# About this task
Answer these questions from the forum thread below.
(a) When there are far more reads than writes, what does the forum thread suggest doing with the most common queries so that they become key-value lookups?
(b) Which model should the data naturally fit for BigMap to be a candidate solution to scaling?
(c) In which language does one poster recall that @matthewhammer built a relational data model with joins?

Document text section start

Database-like searching/querying with BigMap/BigSearch

I haven’t put much thought into it just yet, but I wonder if the IC lends itself more towards a system like Hadoop / MapReduce instead of relational DBs.

Totally. In fact, those tools you mention are good any time you are employing a lambda architecture (not to be confused with AWS Lambda) Lambda architecture - Wikipedia

Any time you have way more reads that writes, it can be helpful to take your most common reads/queries, precompute them on write, store that somewhere, then reads/queries are just key-value lookups and your service can spend time calculating expensive queries instead of common/easy ones.

Some programmers don’t like that it’s not ‘DRY’, but it’s simply a matter of data structure choice based on the nature of your reads/writes in the wild.

2 Likes

I agree with what Enzo said.

IC removes the need to use databases or files for persistence purpose, but it does not, nor was it intended to, change any data relationships in your application. If your data naturally fits a key/value model, bigmap can be a candidate solution to scaling. If your data fits a traditional relational model, something else needs to foot the bill. We (those who work at DFINITY) don’t have a ready solution to offer to developers at this moment, but I do imagine building a relational data model will also be less complex when persistence is transparent, and atomicity (at message level) is already provided at system level.

It makes a lot of sense that a conventional application will want to use relational DB both for its data model and for persistence. But when it comes to scaling out, it can also become very complex and application specific. I’m afraid there is no silver bullet in this area (unlike key/value stores, where every other NoSQL solution claims they are the silver bullet).

4 Likes

Ping @matthewhammer as I recall he has built a relational data model with joins in Motoko, but I don’t think it supports multi-canister, nor was it intended as a scaling solution.

4 Likes

Thanks for all of the thoughts in this thread so far, they have been very helpful.

As I’ve been reasoning through this more based on all of the discussion here, I’m starting to come to the conclusion that an efficient and scalable data structure, which allows relational modeling, will be possible by composing together multiple basic data structures customized somewhat for the IC (the customization mostly dealing with scaling across canisters).

It really seems that with a combination of tree/map structures, like b-trees and b±trees, we can get the basic functionality that we want. For example, these two data structures are what SQLite is built out of, under the hood (if my sources aren’t wrong). SQLite uses b±trees to store the tables, and b-trees for indexes.

Given the orthogonal persistence of the IC, a lot of the underlying complexity of getting a database to function properly in a web/network app context will just melt away. That is exciting.

Document text section end
Listed entries section start

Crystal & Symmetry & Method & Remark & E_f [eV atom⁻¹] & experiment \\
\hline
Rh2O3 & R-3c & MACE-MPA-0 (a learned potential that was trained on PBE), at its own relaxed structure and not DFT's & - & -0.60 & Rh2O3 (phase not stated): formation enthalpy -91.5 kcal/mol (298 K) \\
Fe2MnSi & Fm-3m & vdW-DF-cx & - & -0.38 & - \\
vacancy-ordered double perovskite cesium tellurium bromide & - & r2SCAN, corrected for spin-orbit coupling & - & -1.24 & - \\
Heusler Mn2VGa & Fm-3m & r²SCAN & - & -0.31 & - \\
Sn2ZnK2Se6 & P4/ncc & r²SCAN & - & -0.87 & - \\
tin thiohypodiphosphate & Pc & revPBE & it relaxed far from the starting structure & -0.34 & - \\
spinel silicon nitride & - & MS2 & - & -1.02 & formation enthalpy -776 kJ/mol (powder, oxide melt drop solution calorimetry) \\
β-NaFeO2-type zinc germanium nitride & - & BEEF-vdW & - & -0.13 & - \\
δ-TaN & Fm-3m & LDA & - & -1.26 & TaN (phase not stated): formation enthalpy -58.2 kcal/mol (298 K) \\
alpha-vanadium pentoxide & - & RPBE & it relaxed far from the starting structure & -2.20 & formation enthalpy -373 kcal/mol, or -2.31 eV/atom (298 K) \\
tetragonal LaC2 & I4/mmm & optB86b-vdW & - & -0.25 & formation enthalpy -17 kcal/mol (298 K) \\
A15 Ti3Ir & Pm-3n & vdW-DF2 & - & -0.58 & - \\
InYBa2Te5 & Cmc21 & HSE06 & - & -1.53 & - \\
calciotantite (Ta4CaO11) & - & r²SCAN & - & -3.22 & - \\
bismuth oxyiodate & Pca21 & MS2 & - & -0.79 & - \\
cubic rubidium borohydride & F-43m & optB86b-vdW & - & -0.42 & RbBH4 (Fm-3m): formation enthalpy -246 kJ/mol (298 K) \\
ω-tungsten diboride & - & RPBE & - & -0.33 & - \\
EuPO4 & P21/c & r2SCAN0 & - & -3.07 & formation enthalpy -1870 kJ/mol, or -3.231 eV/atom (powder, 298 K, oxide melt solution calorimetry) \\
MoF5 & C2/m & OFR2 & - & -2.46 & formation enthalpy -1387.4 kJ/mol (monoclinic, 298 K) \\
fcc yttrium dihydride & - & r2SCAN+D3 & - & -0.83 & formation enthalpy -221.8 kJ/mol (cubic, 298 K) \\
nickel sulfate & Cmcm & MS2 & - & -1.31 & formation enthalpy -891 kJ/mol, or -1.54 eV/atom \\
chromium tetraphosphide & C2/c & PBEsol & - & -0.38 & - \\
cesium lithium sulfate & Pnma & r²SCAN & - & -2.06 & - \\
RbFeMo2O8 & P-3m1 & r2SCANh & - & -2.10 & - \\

Listed entries section end
Listed entries section start

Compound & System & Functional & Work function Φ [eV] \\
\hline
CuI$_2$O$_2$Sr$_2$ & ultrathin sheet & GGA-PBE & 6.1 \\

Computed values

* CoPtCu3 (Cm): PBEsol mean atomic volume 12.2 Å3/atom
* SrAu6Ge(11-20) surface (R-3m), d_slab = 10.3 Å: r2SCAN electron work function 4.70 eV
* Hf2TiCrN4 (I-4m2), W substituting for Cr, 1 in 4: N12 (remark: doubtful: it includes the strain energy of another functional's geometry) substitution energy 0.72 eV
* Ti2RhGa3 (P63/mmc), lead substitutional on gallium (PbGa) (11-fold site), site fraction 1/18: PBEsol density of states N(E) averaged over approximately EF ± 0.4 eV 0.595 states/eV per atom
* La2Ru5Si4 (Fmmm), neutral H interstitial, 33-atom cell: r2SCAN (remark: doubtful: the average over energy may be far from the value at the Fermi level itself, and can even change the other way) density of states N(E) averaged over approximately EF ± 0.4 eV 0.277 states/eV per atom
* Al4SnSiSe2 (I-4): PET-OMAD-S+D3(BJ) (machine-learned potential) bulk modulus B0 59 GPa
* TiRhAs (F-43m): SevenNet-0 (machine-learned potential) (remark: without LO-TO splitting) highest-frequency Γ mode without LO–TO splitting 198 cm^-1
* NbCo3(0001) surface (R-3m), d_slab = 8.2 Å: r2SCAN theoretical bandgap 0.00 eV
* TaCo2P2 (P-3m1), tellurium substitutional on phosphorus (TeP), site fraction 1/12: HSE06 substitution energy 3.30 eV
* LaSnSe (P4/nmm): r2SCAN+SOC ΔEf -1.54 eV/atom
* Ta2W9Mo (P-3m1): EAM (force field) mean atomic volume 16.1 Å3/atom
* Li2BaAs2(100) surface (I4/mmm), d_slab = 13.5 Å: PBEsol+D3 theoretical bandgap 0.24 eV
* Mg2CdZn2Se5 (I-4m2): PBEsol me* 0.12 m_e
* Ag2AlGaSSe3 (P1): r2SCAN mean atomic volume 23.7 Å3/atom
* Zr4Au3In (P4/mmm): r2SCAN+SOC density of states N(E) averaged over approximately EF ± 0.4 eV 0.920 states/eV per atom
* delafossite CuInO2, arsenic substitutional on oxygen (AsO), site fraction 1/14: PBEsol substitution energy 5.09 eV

Listed entries section end
Listed entries section start

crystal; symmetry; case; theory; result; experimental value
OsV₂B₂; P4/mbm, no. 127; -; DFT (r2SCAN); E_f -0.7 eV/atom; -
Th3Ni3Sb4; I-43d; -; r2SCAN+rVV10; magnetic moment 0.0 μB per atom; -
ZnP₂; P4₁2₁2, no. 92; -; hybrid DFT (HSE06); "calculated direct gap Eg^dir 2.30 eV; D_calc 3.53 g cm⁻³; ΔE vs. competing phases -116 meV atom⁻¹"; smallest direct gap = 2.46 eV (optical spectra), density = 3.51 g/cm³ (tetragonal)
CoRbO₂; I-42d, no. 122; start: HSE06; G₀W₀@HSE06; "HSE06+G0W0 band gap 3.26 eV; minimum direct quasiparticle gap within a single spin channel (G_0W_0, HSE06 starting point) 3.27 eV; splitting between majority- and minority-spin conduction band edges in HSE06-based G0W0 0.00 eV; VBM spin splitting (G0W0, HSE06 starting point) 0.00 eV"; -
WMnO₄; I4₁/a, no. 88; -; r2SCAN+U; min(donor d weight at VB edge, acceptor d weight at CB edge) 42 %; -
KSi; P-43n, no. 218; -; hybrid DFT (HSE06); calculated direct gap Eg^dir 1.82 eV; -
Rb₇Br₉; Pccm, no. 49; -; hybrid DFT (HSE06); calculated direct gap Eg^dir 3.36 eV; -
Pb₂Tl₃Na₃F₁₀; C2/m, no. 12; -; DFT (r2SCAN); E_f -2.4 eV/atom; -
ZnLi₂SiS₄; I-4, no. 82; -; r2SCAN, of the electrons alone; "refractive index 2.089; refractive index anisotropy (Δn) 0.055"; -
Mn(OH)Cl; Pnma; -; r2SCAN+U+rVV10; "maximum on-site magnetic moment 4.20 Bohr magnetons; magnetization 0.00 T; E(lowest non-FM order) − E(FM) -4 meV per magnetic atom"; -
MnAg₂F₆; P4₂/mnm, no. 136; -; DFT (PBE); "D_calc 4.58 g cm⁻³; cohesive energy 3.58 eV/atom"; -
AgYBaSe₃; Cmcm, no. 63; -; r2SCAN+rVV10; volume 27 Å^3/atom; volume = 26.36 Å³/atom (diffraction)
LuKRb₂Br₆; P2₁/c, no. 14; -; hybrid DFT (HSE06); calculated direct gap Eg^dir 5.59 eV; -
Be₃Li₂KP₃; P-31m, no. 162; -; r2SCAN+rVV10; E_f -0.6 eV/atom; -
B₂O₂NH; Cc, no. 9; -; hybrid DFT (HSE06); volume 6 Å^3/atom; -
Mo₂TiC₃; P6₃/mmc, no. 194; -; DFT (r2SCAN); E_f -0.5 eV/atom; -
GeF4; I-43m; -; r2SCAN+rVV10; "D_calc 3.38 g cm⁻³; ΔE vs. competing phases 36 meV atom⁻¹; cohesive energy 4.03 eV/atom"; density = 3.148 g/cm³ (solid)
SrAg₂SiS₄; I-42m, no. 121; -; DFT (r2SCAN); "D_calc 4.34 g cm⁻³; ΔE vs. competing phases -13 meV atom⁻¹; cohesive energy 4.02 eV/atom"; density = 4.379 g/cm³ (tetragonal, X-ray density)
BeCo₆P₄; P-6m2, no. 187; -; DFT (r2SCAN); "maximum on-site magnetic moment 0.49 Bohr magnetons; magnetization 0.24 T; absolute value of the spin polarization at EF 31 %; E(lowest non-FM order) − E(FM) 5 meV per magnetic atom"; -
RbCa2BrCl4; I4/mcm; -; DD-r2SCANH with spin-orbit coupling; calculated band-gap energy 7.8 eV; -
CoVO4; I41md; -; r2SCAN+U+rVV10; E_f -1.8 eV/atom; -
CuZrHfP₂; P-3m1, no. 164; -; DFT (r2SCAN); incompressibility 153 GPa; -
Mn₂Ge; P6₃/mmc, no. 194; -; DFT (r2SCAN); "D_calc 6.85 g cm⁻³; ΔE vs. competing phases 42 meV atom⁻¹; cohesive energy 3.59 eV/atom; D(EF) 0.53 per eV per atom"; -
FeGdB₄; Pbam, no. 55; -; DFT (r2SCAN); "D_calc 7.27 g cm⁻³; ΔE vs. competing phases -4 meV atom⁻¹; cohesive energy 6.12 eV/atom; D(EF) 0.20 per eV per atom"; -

Listed entries section end

# Answer for the task
(a) Precomputing them on write and storing the results.
(b) A key/value model.
(c) Motoko.